In Thirsty Texas, Voters Will Decide Water Plan’s Fate
By Jim Malewitz, Staff Writer
Drought-stricken Texas is one step closer to solving its long-term water woes, but a plan to pay for conservation efforts, new reservoirs and other infrastructure still faces a final hurdle: the voters.
Republican Gov. Rick Perry signed legislation Tuesday which would create a water bank to boost the state’s water supply, which has been stretched thin by drought and rapid growth. The bill, which cleared the legislature despite opposition from fiscal conservatives, has been hailed by a broad coalition of business and environmental groups.
"Water is an essential part of everyone's life, and ensuring adequate supplies means continued job creation, stronger communities and healthier families,” said Perry. “[The bill] will help secure our water supplies for generations.”
Texas estimates it will lose 10 percent of its water reserves over the next 50 years, a time when its population is projected to grow by 80 percent. With the state’s years-long drought persisting, officials are angling for supplies in other states as well as looking for more water within Texas.
The state’s most recent water plan calls for $53 billion in infrastructure upgrades — including the construction of 20 new reservoirs — that would help it meet about one-quarter of its water needs over the next half-century, according to state projections. The state has constructed similar plans before, but they have languished without the money to implement them.

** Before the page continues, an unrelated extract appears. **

DFT results

the reaction AlH(MeCp)* → Al(MeCp)* + H* on Al/Sc-terminated Al3Sc(111) | r²SCAN+rVV10//rev-vdW-DF2 (remark: this method puts whole depositions too far uphill) | energy of reaction with all species adsorbed separately: -0.24 eV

The Perry-inked legislation would jumpstart a new revolving loan program by diverting $2 billion from the state’s Rainy Day Fund, whose use has long been controversial. The money, Perry said, will pay for up to $30 billion in projects over the water plan’s lifetime.
But voters must first approve a constitutional referendum, required by legislation passed earlier this year. And that’s hardly a given.
“There’s a lot of unframed public opinion on this,” said James Henson, who directs the Texas Politics Project at the University of Texas. “If you ask Texans if water is important, it doesn’t really rise to the top, but if you frame it as a problem, people say we have to do something about it.”
The results, Henson said, will hinge on who best mobilizes in an off-year election with a low expected turnout: the business groups that helped push the plan through the legislature, or the smaller but perhaps more vocal Tea Party groups who prefer to leave the Rainy Day Fund untouched.
A Texas Politics/Texas Tribune poll released in February estimated that just 4 percent of Texans viewed the dwindling water supply as the state’s “most important problem.” Issues related to immigration, political corruption, gas prices and the economy took precedence.
In 2011, Texas’ driest year on record, voters narrowly approved a ballot allowing state water planners to issue $6 billion in extra bonds to fund water projects including fixing pipes and constructing treatment plants. But they voted down a proposition that would have lowered taxes for landowners who practice water conservation techniques.